THE TASK: From the material below, copy every line in which the word "meta" occurs.

GIVEN INFORMATION:
☆ ☆ ☆ ☆ ☆ ☆ ☆
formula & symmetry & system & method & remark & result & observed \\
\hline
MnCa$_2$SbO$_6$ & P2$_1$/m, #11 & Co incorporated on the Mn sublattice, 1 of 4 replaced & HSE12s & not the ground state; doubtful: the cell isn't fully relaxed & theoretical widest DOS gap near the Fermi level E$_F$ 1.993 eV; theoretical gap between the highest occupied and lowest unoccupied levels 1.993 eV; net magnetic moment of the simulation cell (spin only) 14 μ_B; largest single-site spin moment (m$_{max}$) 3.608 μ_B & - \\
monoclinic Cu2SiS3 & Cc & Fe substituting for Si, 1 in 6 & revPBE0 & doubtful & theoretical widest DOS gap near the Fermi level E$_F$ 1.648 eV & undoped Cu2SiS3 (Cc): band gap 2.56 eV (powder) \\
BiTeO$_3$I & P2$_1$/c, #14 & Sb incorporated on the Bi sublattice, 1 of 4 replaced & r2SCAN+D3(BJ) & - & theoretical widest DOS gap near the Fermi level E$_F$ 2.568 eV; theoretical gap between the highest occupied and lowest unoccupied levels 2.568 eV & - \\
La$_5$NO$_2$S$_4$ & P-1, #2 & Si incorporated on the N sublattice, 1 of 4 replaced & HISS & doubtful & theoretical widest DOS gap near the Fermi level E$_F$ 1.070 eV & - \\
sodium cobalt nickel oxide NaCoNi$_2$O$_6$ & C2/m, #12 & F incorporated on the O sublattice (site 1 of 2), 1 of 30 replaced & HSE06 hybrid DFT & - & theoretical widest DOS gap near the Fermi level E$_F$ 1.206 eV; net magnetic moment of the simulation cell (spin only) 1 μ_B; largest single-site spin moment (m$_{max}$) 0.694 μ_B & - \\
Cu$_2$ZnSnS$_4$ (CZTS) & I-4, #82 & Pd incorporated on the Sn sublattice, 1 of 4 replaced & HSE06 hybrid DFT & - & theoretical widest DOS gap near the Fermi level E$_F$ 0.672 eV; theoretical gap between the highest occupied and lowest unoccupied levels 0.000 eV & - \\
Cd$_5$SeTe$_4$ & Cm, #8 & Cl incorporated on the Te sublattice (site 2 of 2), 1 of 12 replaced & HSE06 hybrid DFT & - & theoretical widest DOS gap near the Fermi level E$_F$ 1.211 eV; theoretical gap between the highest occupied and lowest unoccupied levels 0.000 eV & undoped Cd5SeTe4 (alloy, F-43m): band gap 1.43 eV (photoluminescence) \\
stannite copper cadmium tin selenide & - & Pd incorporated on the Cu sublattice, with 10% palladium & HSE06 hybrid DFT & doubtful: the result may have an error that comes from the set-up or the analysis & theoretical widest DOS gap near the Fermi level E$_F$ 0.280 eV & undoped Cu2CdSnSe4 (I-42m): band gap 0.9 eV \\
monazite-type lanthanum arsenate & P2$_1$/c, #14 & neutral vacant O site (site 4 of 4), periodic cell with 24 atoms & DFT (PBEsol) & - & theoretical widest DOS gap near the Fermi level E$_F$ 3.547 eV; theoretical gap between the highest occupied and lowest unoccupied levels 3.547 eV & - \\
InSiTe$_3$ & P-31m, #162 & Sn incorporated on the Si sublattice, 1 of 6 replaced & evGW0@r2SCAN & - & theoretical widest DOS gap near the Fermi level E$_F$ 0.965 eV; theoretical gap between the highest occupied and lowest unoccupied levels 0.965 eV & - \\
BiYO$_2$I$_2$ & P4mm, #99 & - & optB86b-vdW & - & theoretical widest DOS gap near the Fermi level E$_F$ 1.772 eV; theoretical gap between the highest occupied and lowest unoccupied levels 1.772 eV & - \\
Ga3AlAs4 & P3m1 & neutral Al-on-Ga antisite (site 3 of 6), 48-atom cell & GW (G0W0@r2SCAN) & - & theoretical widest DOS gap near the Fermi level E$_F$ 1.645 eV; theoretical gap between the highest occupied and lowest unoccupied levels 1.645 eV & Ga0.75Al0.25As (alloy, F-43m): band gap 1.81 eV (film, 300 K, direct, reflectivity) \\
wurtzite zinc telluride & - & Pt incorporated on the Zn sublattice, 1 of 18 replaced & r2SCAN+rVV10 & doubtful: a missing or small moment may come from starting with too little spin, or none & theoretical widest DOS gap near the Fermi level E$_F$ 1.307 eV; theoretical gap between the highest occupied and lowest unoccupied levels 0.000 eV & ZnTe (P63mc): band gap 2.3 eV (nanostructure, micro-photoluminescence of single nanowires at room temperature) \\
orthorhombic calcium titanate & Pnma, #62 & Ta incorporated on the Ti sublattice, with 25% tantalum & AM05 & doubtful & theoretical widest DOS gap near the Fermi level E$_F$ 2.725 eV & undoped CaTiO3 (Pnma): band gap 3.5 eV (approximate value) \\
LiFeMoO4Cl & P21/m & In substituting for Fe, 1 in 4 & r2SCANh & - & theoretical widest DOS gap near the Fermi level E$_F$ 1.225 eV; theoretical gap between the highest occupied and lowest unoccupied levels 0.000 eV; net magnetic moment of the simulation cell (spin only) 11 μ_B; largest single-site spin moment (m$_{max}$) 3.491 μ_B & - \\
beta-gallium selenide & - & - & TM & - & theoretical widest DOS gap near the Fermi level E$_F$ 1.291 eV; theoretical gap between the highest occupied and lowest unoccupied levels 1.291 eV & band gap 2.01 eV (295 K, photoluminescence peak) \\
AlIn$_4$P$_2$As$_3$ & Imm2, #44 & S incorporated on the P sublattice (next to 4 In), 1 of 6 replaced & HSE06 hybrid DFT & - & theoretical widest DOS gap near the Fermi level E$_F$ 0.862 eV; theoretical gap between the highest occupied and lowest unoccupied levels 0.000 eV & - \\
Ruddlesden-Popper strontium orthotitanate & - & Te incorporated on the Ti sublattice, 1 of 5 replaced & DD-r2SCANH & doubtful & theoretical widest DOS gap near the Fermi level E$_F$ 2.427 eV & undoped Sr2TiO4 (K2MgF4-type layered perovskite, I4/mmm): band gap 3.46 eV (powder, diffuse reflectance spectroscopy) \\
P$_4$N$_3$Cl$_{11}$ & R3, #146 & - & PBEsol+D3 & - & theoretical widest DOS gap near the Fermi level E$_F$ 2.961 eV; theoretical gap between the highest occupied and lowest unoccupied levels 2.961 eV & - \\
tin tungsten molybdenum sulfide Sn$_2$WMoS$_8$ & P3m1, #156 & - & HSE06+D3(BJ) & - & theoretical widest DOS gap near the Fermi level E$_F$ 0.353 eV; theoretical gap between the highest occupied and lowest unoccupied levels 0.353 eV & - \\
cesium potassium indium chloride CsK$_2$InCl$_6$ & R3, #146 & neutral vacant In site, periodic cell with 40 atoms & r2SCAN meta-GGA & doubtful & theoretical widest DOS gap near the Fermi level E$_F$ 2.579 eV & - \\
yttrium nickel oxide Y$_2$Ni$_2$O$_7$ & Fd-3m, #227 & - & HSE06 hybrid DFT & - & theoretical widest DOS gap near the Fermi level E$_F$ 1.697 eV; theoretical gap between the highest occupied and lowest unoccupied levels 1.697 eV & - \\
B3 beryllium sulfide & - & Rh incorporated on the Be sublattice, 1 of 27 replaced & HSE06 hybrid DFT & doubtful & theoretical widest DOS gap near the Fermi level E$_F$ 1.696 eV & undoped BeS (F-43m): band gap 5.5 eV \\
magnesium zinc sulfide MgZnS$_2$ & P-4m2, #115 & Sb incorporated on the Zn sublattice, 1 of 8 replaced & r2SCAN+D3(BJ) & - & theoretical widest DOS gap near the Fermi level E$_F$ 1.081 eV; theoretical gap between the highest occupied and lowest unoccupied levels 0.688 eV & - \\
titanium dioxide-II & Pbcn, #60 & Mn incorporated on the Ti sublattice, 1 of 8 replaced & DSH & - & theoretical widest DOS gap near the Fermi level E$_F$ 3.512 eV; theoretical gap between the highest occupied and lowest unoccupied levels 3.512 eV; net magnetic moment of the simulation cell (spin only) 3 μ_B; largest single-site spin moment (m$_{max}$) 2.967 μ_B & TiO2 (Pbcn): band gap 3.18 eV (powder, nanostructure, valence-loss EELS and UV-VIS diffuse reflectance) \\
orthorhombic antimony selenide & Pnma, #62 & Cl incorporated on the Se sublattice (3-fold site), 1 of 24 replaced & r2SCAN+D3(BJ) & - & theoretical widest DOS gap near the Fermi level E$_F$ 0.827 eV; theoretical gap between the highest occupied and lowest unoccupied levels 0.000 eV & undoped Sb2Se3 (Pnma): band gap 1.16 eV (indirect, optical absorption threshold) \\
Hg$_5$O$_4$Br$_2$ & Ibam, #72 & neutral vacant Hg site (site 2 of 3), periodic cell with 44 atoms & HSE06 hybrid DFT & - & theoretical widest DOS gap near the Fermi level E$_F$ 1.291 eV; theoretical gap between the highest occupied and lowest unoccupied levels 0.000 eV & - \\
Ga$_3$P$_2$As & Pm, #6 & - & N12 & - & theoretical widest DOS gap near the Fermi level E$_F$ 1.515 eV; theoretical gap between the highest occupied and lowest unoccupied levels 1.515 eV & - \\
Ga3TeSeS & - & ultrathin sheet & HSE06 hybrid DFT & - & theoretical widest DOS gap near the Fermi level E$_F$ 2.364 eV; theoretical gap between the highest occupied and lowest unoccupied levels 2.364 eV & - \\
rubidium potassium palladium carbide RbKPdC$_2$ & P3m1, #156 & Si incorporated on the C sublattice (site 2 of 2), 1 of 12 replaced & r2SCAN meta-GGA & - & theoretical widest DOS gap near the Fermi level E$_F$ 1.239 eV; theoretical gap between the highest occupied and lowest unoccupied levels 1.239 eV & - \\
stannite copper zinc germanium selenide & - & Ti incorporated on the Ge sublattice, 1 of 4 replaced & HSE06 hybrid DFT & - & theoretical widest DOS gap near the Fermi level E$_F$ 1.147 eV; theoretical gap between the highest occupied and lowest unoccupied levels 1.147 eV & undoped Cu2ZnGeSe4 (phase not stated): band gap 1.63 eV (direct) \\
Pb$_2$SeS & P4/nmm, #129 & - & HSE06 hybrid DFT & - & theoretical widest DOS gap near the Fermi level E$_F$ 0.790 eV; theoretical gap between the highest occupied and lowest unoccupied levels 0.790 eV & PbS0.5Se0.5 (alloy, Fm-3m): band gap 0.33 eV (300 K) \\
☆ ☆ ☆ ☆ ☆ ☆ ☆
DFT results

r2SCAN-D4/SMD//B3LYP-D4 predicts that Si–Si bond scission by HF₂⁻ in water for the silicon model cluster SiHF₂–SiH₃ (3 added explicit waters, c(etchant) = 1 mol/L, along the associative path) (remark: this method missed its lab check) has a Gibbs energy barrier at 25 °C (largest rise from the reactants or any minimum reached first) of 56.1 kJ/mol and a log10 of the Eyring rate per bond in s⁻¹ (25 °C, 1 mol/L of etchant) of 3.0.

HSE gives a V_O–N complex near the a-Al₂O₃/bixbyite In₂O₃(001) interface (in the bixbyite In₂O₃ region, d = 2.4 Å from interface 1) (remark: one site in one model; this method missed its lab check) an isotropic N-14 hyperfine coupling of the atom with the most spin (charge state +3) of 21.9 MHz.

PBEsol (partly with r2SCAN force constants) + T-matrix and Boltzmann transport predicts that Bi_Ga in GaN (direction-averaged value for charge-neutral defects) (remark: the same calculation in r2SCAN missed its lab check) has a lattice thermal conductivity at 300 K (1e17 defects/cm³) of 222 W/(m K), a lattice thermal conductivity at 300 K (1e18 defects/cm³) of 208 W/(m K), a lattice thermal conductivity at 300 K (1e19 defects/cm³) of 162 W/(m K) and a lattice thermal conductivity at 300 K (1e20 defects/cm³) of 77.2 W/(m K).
☆ ☆ ☆ ☆ ☆ ☆ ☆
EXERCISE OUTPUT:
cesium potassium indium chloride CsK$_2$InCl$_6$ & R3, #146 & neutral vacant In site, periodic cell with 40 atoms & r2SCAN meta-GGA & doubtful & theoretical widest DOS gap near the Fermi level E$_F$ 2.579 eV & - \\
rubidium potassium palladium carbide RbKPdC$_2$ & P3m1, #156 & Si incorporated on the C sublattice (site 2 of 2), 1 of 12 replaced & r2SCAN meta-GGA & - & theoretical widest DOS gap near the Fermi level E$_F$ 1.239 eV; theoretical gap between the highest occupied and lowest unoccupied levels 1.239 eV & - \\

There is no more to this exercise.